The court did not abuse its discretion in determining that in view of the changed circumstances brought about by the appellant’s move to Broome County, alternate weekend visitation at the petitioner’s home in Westchester County was in the children’s best interest (see, Domestic Relations Law § 240). This was in accordance with the recommendation of the Law Guardian, and was supported by the evidence presented at the hearing on the petition for modification of visitation.

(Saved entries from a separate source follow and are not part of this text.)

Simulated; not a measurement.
{"formula": "GaNbS2", "space_group": "P-6m2", "property": "Bader charges", "method": {"name": "r²SCAN, with Bader's analysis of the density", "program": "our DFT code", "known_error": "In our tests on over 100 crystals, our DFT code's and VASP's mean charges of an element differed by 0.01 e in the median, and by about 0.3 e at most, in perchlorates, where our DFT code's match a calculation with all the electrons."}, "notes": ["A Bader charge is not an oxidation state: in a salt it's usually smaller, and in an alloy it also counts how the atoms share the space.", "Our own script averages the atoms' charges, and gives any maximum of the density on a bond between two like atoms of a non-metal or metalloid to those atoms.", "Electrons between the atoms, as in an electride, count as an atom's unless the density has a maximum there."], "structure": {"cell": {"a": 3.348, "c": 7.627}, "sites": [["Ga", "1a", 0, 0, 0], ["Nb", "1b", 0, 0, 0.5], ["S", "2h", "1/3", "2/3", 0.2934]], "relaxed_in": "r²SCAN", "starting_structure": "a calculated one from the Alexandria database"}, "values": {"mean_charges_e": {"Ga": 0.56, "Nb": 1.52, "S": -1.04}, "mean_basin_volumes_Å3": {"Ga": 19.3, "Nb": 13.3, "S": 20.7}}, "ground_state": {"method": "r²SCAN", "program": "our DFT code", "energy_above_hull_meV_per_atom": 133, "magnetic_order": "none"}, "run_times": {"this_property": ["Our DFT code, r²SCAN single point with Bader charges (4 atoms, 3,600 k-points): 25 s on 4 vCPUs (Intel Xeon)."]}}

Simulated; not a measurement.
{"series": "Thermal ALD from Co(Me-amd)2 and SiH4", "what_changes": "the film or its face", "about": "These values are gathered from the members' own records, and the series may have further members that aren't given here. A pair of members is compared in the methods that have both. The methods disagree on it if two put it in opposite orders, each by more than any stated margin, and it's otherwise too close to tell if one is within that margin. Signs are counted likewise. A percentage is null where the mean size is within the margin. Agreement between methods doesn't show that they're right.", "quantities": [{"quantity": "the lowest temperature at which the precursor by itself goes on depositing its metal, or a carbide, nitride, oxide or phosphide of it, in K", "methods_and_checks": ["Our own mean-field simulations of thermal ALD on one face of the film, every 25 °C from 50 to 650 °C, with rate constants from plane-wave DFT: rev-vdW-DF2's structures and vibrations, and each functional's single points. Doses are 10 Pa of the precursor for 2 s and 100 Pa of each co-reactant for 10 s. optB88-vdW is close kin to rev-vdW-DF2, and RPBE has no dispersion, which can give a molecule a false barrier to landing. The model has only the film's own surface and buries free carbon only where a quantity says so, so it can miss the decomposition that ends a real window. It assumes that by-products never return, so that an uphill cycle can run, that a dose of Si or B limits itself, and that just one layer of a compound film can react in a cycle, and mixes freely. It also assumes that H and a co-reactant's own species don't crowd the precursor's, though in DFT's layers they do. Many windows rest on that, so a note gives rev-vdW-DF2's value with shared crowding where it differs. Each cycle has its own list of steps, whose choice can change a carbon-bearing precursor's growth hundreds of times, and decide whether there is any. A full layer can jam, since a step's products need their whole size in it, which can give a false lack of growth. Growth can be very sensitive to those sizes: making one residue 7% smaller cut one cycle's a hundredfold, and giving fragments that differ only in H their own sizes, in place of one, moved some onsets by over 200 K, in several functionals alike. Growth counts as the film's where it's near its composition, the precursor doesn't go on depositing with its residues, and no one foreign solid stays favoured, with over one atom a nm² of its foreign elements on the face, through all the doses (in unlimited growth, the precursor's). One usually is after some dose, so a real film may be impure. All four functionals put every checked deposition from a halide, a carbonyl or RuO4 too far uphill, by about half of its enthalpy's mean size, so a lack of growth, or etching, may be false even where they 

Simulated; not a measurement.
{"formula": "Si", "space_group": "Fd-3m", "property": "a dopant's or impurity's charge states, levels and formation energy", "of": {"defect": "Ba on Si's site"}, "series": ["Guests on Si's site in Si (Fd-3m)", "Ba on Si's site in different crystals"], "results": {"r²SCAN": {"method": {"name": "r²SCAN supercell at one k-point, searched from several starting structures in PBEsol, corrected for its size, and set against HSE06's band edges, with the energies of the states that are stable or nearly so from a larger supercell of 128 atoms at four k-points", "program": "VASP 6.6.1 for the supercells and the alignment of the band edges, and our DFT code for the host's permittivities, gap in HSE06 and competing phases, with our own scripts for the search, the relaxations and the size correction", "known_error": "As it's run here, against 16 measured levels of s and p elements on a site (12 in Si or Ge), this method was 0.09 eV off on average, or 7% of the gap (34% at worst), where guessing mid-gap is 31% off. That passed our mark. It gave no value for 2 more. The tests of the method as it's run here weren't blind: the calculation, and our rules for which values count, were refined after results on those cases had been seen, though nothing was fitted to them. Formation energies were checked only for 8 interstitial 3d metals in Si, and were 0.43 eV (16%) from measured ones on average, and mostly too low.", "formation_energies": "They are VASP's, all lowered by 0.03 eV, which is our DFT code's difference from it on single points at a charge of 0, each with its own elements. That is because VASP's PAW files here are lighter."}, "values": {"host_band_gap_in_HSE06_eV": 1.14, "stable_charges": [1, 0, -1], "further_charges_may_be_stable": true, "transition_levels": [{"charges": "+1/0", "above_valence_band_eV": 0.55, "below_conduction_band_eV": 0.6}, {"charges": "0/-1", "above_valence_band_eV": 0.83, "below_conduction_band_eV": 0.31}], "formation_energy_with_fermi_level_at_valence_band_top_eV": {"+1": 4.35, "0": 4.89, "-1": 5.73, "-2": 6.94}, "formation_energy_with_fermi_level_in_mid_gap_eV": 4.89, "growth_for_these_energies": {"favours_the_defect": "most", "chemical_potentials_from_elements_at_0_K_eV": {"Ba": -1.35, "Si": 0.0}, "in_equilibrium_with": ["solid BaSi₂ from the Materials Project"]}, "unpaired_electrons": {"+1": 1, "0": 0, "-1": 1}, "capture_of_a_carrier": {"check_of_the_relaxation_energy": {"method": "r²SCAN in VASP, on its own structures, corrected for each cell's size", "in_the_first_supercell_at_one_k_point_eV": 0.13, "in_128_atoms_with_four_k_points_eV": 0.07, "note": "With those four the defect's level is a partly filled band, which can hide a real Jahn–Teller distortion, so that cell's value may itself be too low."}, "doubt": "In r²SCAN a larger supercell with four k-points makes the relaxation energy 46% lower. With those four the defect's level is a partly filled band, which can hide a real Jahn–Teller distortion, so that cell's value may itself be too low. Neither cell's value is known to be right. This capture's own is the first cell's, so it and the distance, Huang–Rhys factor, barrier and emission that go with it can't be trusted. The zero-phonon line doesn't depend on it.", "charge_before": 1, "captures": "electron", "zero_phonon_line_eV": 0.6, "relaxation_energy_eV": 0.13, "mean_phonon_energy_meV": 39, "huang_rhys_factor": null, "classical_barrier_to_nonradiative_capture_eV": null, "emission_peak_if_radiative_eV": null, "emission_width_at_300_K_eV": null}}, 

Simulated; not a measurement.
{"material": "amorphous C₆₄H₃₆ at 1.997 g/cm³", "family": "covalent amorphous films", "design": {"base": "C", "second": "H", "second_percent": 36, "third": null, "third_percent": 0, "fourth": null, "fourth_percent": 0, "packing": 76}, "nominal_atomic_percent": {"C": 64.0, "H": 36.0}, "method": "One cell of this glass, which learned potentials quenched from the melt and DFT then relaxed. One cell's values scatter about the glass's. Springs hindered gas molecules from forming while it was hot, and where there is Si they also hinder any O from bonding to C or H. The density is an input. So fast a quench leaves far more dangling bonds than a real film has, and the composition may really crystallise or unmix. VASP then calculated the cells in r²SCAN+rVV10 at one k-point, without spin. A cell counts as relaxed if no force is over 0.15 eV/Å. A learned potential proposes how the ions follow a strain or a field, and directions in which it slides are pinned. That can leave one cell's modulus a fifth too high. The moduli are Voigt's averages, an upper bound. Neighbours are counted within 0.4 Å of the sum of their covalent radii but not across four-membered rings, and their means are over the atoms other than hydrogen. The mean bond length averages each kind of bond's median, and leaves out bonds to hydrogen. The formation energy is from the elements' crystals and molecules, whose runs had their own cutoff and k-meshes, with no correction. The electrons' responses are plain r²SCAN's. The spectrum is of independent electrons on a finer mesh, with the empty bands raised by HSE06's shift. The index is at 633 nm, from ε∞ in a finite field, with that spectrum's dispersion. A defect's absorption can pull a cell's index below √ε∞.", "check_against_measurements": {"summary": "Against measurements on deposited films, at their measured densities, this method's mean error, and its root-mean-square error in a change, were: Young's modulus 15% high and 31% (9 cases, and 4 with no value); index 31% high and 76% (10 cases, and 7 with no value); dielectric constant κ 4% low and 23% (13 cases, and 1 with no value). Over amorphous materials of all sorts, they were 1% high and 2% for 50 bond lengths, and 1% high and 13% for 53 coordination numbers. The index did no better than predicting no change. No formation energy or thermal conductivity was compared.", "properties": {"Young's modulus": {"bar": "missed, with an error in a change of 31%, against a bar of 22% and 143% for predicting no change", "least_change_taken_as_resolved": "37%"}, "dielectric constant κ": {"bar": "missed, with an error in a change of 23%, against a bar of 15% and 40% for predicting no change", "least_change_taken_as_resolved": "27%"}, "mean bond length": {"bar": "missed, with an error in a change of 2.7% among films, against a bar of 2% and 22% for predicting no change", "least_change_taken_as_resolved": "4%"}, "mean coordination number": {"bar": "missed, with an error in a change of 13% (15% among films), against a bar of 10% and 69% for predicting no change", "least_change_taken_as_resolved": "17%"}}, "failed": {"refractive index": "an error in a change of 76%, against a bar of 3.5% and 18% for predicting no change"}}, "atoms_in_the_cell": {"C": 85, "H": 48}, "density_g_per_cm3": 1.997, "youngs_modulus_gpa": 171.639, "mean_coordination": 3.294, "mean_bond_length_angstrom": 1.429, "formation_energy_ev_per_atom": 0.198, "pressure_gpa": 10.415, "bulk_modulus_gpa": 144.616, "shear_modulus_gpa": 65.904, "hse06_gap_between_levels_at_gamma_ev": 0.427, "failures": ["It gave no response to a field. Its gap in r²SCAN is under 0.25 eV, which is too narrow for a finite field."], "structure_from_the_learned_potential": {"cubic_cell_side_angstrom": 9.616, "positions_angstrom": {"C": [[0.206, 6.013, 6.786], [4.279, 8.773, 9.193], [3.362, 8.579, 1.875], [8.937, 4.432, 0.372], [8.734, 1.188, 2.331], [5.521, 4.241, 2.36], [7.001, 4.823, 8.239], [6.82, 1.255, 6.431], [7.88, 1.517, 7.321], [4.857, 7.99, 8.194], [1.397, 0.072, 2.764], [8.953, 3.997, 3.628], [2.827, 5.496, 9.125], [5.188, 5.462, 6.613], [7.164, 6.937, 2.783], [3.838, 0.22, 7.144], [0.469, 1.215, 2.55], [4.654, 3.126, 1.819], [3.857, 0.472, 8.64], [4.817, 4.12, 6.58], [2.783, 8.303, 4.2], [0.135, 3.428, 5.916], [5.638, 3.14, 7.203], [1.235, 2.507, 2.491], [0.795, 5.037, 7.607], [4.743, 7.868, 5.808], [2.574, 4.722, 2.329], [9.392, 5.694, 5.478], [6.291, 5.925, 7.504], [7.682, 2.461, 8.479], [7.781, 9.482, 4.367], [5.559, 8.162, 4.676], [7.034, 8.221, 4.854], [1.111, 4.878, 1.891], [7.846, 5.174, 9.33], [1.415, 8.214, 8.98], [9.408, 7.285, 7.28], [9.413, 4.395, 5.003], [1.324, 9.035, 0.457], [4.727, 1.948, 2.747], [2.243, 2.58, 1.398], [7.556, 6.931, 4.221], [4.592, 8.575, 6.96], [5.45, 7.505, 1.144], [8.891, 3.424, 1.295], [3.77, 3.685, 5.722], [3.713, 8.211, 3.163], [2.068, 9.113, 1.632], [0.263, 3.701, 2.388], [1.369, 5.263, 8.959], [0.672, 4.963, 0.447], [6.165, 6.869, 0.14], [3.413, 6.0, 5.088], [3.201, 4.628, 4.834], [8.021, 6.696, 1.677], [6.978, 0.358, 0.107], [3.357, 2.349, 5.677], [5.917, 7.398, 2.455], [9.032, 6.757, 4.518], [4.327, 8.313, 0.866], [5.058, 7.884, 3.453], [7.383, 6.21, 0.472], [3.225, 3.674, 1.375], [2.375, 7.017, 4.805], [6.739, 3.517, 7.994], [1.502, 0.728, 5.04], [0.211, 8.086, 8.277], [5.724, 6.923, 8.46], [7.046, 1.027, 4.97], [0.677, 1.357, 7.824], [7.87, 0.076, 2.846], [8.217, 2.17, 1.308], [1.157, 2.608, 7.939], [2.567, 4.105, 3.699], [9.102, 0.94, 7.175], [7.551, 1.718, 0.188], [4.302, 1.294, 6.165], [3.6, 4.28, 9.606], [1.837, 9.357, 4.01], [2.306, 1.981, 4.839], [9.259, 7.193, 1.576], [2.049, 2.825, 3.751], [5.58, 1.85, 6.681], [4.463, 6.405, 5.872], [0.68, 3.714, 7.164]], "H": [[3.273, 5.828, 8.189], [4.622, 1.208, 8.915], [7.681, 9.204, 0.433], [8.256, 4.741, 3.254], [3.102, 5.674, 2.323], [7.002, 6.105, 4.69], [7.2, 8.21, 5.929], [5.465, 5.131, 1.749], [0.379, 9.561, 0.539], [2.002, 2.786, 8.578], [2.291, 7.662, 8.71], [5.238, 4.512, 3.378], [0.763, 5.784, 2.372], [1.644, 6.575, 4.138], [7.516, 1.958, 4.641], [0.468, 1.02, 4.887], [6.558, 3.915, 2.373], [6.078, 1.022, 4.491], [0.168, 7.056, 0.662], [6.671, 0.12, 8.714], [0.014, 2.407, 5.634], [1.303, 0.571, 8.192], [8.481, 7.624, 6.846], [1.588, 0.346, 6.038], [9.465, 7.707, 4.819], [3.001, 6.285, 0.244], [5.721, 1.528, 2.629], [8.794, 9.409, 4.746], [9.077, 8.8, 8.585], [4.62, 2.259, 3.778], [9.164, 0.066, 6.552], [4.006, 1.164, 2.537], [8.635, 2.981, 8.581], [4.64, 4.597, 0.035], [8.361, 3.092, 3.746], [0.145, 7.746, 2.349], [7.057, 6.4, 6.874], [1.84, 7.194, 5.742], [2.823, 9.544, 6.882], [9.524, 6.48, 3.603], [3.594, 3.485, 8.864], [6.11, 0.251, 0.751], [5.104, 2.794, 0.877], [8.224, 8.787, 2.389], [2.918, 0.846, 9.013], [6.857, 0.199, 2.487], [2.407, 1.686, 0.825], [4.5, 0.694, 5.267]]}}, "structure_relaxed_by_dft": {"cubic_cell_side_angstrom": 9.616, "positions_angstrom": {"C": [[0.156, 6.016, 6.804], [4.253, 8.76, 9.19], [3.324, 8.592, 1.861], [8.928, 4.448, 0.382], [8.734, 1.203, 2.331], [5.545, 4.192, 2.351], [7.001, 4.811, 8.253], [6.851, 1.215, 6.467], [7.897, 1.497, 7.346], [4.819, 7.946, 8.214], [1.389, 0.096, 2.733], [8.949, 4.019, 3.623], [2.829, 5.504, 9.101], [5.199, 5.413, 6.62], [7.118, 6.957, 2.793], [3.863, 0.21, 7.135], [0.464, 1.24, 2.547], [4.657, 3.105, 1.78], [3.868, 0.471, 8.632], [4.803, 4.09, 6.594], [2.669, 8.243, 4.141], [0.153, 3.436, 5.919], [5.647, 3.108, 7.211], [1.23, 2.525, 2.477], [0.761, 5.047, 7.626], [4.812, 7.83, 5.842], [2.593, 4.724, 2.315], [9.363, 5.698, 5.49], [6.275, 5.902, 7.525], [7.69, 2.449, 8.497], [7.783, 9.504, 4.36], [5.513, 8.219, 4.665], [7.018, 8.265, 4.846], [1.118, 4.902, 1.898], [7.84, 5.184, 9.342], [1.355, 8.222, 8.974], [9.344, 7.295, 7.282], [9.404, 4.397, 5.011], [1.294, 9.068, 0.422], [4.702, 1.897, 2.678], [2.221, 2.608, 1.332], [7.523, 6.971, 4.251], [4.602, 8.535, 6.968], [5.414, 7.498, 1.143], [8.881, 3.438, 1.3], [3.774, 3.663, 5.71], [3.633, 8.162, 3.145], [2.055, 9.154, 1.604], [0.263, 3.715, 2.39], [1.357, 5.281, 8.966], [0.662, 5.0, 0.461], [6.154, 6.874, 0.15], [3.437, 6.004, 5.103], [3.211, 4.621, 4.831], [8.001, 6.708, 1.696], [7.005, 0.334, 0.119], [3.377, 2.313, 5.65], [5.872, 7.398, 2.467], [9.003, 6.772, 4.534], [4.29, 8.297, 0.865], [4.998, 7.875, 3.463], [7.383, 6.231, 0.476], [3.239, 3.683, 1.356], [2.373, 7.034, 4.92], [6.755, 3.505, 7.995], [1.488, 0.703, 5.037], [0.146, 8.114, 8.262], [5.694, 6.894, 8.48], [7.116, 1.086, 4.983], [0.73, 1.356, 7.814], [7.876, 0.078, 2.84], [8.205, 2.189, 1.323], [1.215, 2.612, 7.93], [2.59, 4.099, 3.687], [9.143, 0.948, 7.191], [7.555, 1.713, 0.198], [4.335, 1.268, 6.147], [3.613, 4.303, 9.593], [1.789, 9.334, 3.985], [2.309, 1.958, 4.826], [9.25, 7.186, 1.608], [2.055, 2.817, 3.738], [5.593, 1.828, 6.696], [4.507, 6.371, 5.874], [0.693, 3.725, 7.172]], "H": [[3.249, 5.816, 8.142], [4.647, 1.19, 8.922], [7.69, 9.182, 0.486], [8.279, 4.795, 3.252], [3.128, 5.678, 2.317], [6.964, 6.135, 4.707], [7.171, 8.275, 5.927], [5.502, 5.096, 1.755], [0.362, 0.01, 0.492], [2.132, 2.758, 8.476], [2.221, 7.642, 8.703], [5.261, 4.448, 3.376], [0.794, 5.8, 2.414], [1.577, 6.542, 4.356], [7.703, 1.98, 4.749], [0.452, 1.005, 4.92], [6.582, 3.851, 2.36], [6.176, 1.218, 4.457], [0.146, 7.07, 0.681], [6.735, 0.074, 8.714], [0.062, 2.41, 5.635], [1.384, 0.567, 8.129], [8.411, 7.621, 6.841], [1.596, 0.312, 6.034], [9.467, 7.713, 4.827], [3.018, 6.312, 0.198], [5.687, 1.448, 2.558], [8.798, 9.392, 4.739], [9.025, 8.853, 8.558], [4.596, 2.184, 3.72], [9.201, 0.076, 6.56], [3.949, 1.145, 2.444], [8.64, 2.983, 8.626], [4.648, 4.642, 0.048], [8.315, 3.139, 3.728], [0.152, 7.711, 2.392], [7.023, 6.42, 6.9], [1.929, 7.263, 5.9], [2.841, 9.535, 6.886], [9.481, 6.482, 3.613], [3.641, 3.502, 8.852], [6.105, 0.252, 0.725], [5.096, 2.787, 0.822], [8.265, 8.787, 2.406], [2.926, 0.868, 8.984], [6.864, 0.177, 2.471], [2.396, 1.703, 0.773], [4.581, 0.662, 5.255]]}}, "run_times": ["melt and quenches on learned NEPs in LAMMPS, and an anneal on PET-MAD-S 1.6, 6 runs (133 to 134 atoms): 9,859 to 14,069 s each on 4 vCPUs (AMD EPYC).", "r²SCAN+rVV10 relaxation in VASP, 5 runs (133 to 134 atoms): 375 to 841 s each on 16 vCPUs (AMD EPYC, Intel Xeon).", "r²SCAN response to a field in VASP, with no result, 2 runs: 50 to 346 s each on 16 vCPUs (AMD EPYC, Intel Xeon).", "r²SCAN+rVV10 elastic constants in VASP, 5 runs (133 to 134 atoms): 751 to 1,592 s each on 16 vCPUs (AMD EPYC, Intel Xeon).", "HSE06 levels in VASP, 3 runs (133 to 134 atoms): 65 to 921 s each on 16 vCPUs (AMD EPYC, Intel Xeon).", "r²SCAN optical spectrum in VASP, 3 runs (133 to 134 atoms): 309 to 435 s each on 16 vCPUs (AMD EPYC).", "r²SCAN response to a field in VASP (134 atoms): 2,471 s on 16 vCPUs (AMD EPYC).", "a step, with no result: 3,736 s on 16 vCPUs (Intel Xeon)."]}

The court was correct in its initial determination that venue was proper in Westchester County, as that was the residence of the petitioner when this proceeding was commenced, and was the county where the parties had lived when married (see, *736CPLR 503 [a]). It was also correct in its subsequent determination in the order dated March 18, 1985, that venue was proper in Westchester County for the hearing on the petition alleging violation by the appellant of the Family Court’s modified visitation order, since Westchester County had been the locality of the court that had issued the modified visitation order which the petitioner sought to enforce, and since the petitioner continued to reside there (see, Family Ct Act § 171; Matter of Garner v Forsythe, 80 AD2d 712, 713). Moreover, the Family Court did not abuse its discretion by refusing to transfer this matter to Broome County (see, Family Ct Act § 174; CPLR 510 [3]; Panicello v Panicello, 73 AD2d 595). The appellant’s chronic back problems were clearly not of such a nature that having to appear in Westchester County for a hearing would create an "enormous hardship” (cf. Messinger v Festa, 94 AD2d 792, 793; Windhurst v Town of Thompson, 78 AD2d 930, 931). Moreover, the fact that a number of potential material witnesses resided in Broome County "cannot be considered dispositive with respect to a change of venue motion” (American Consumer Ins. Co. v Goslin, 88 AD2d 941, 942).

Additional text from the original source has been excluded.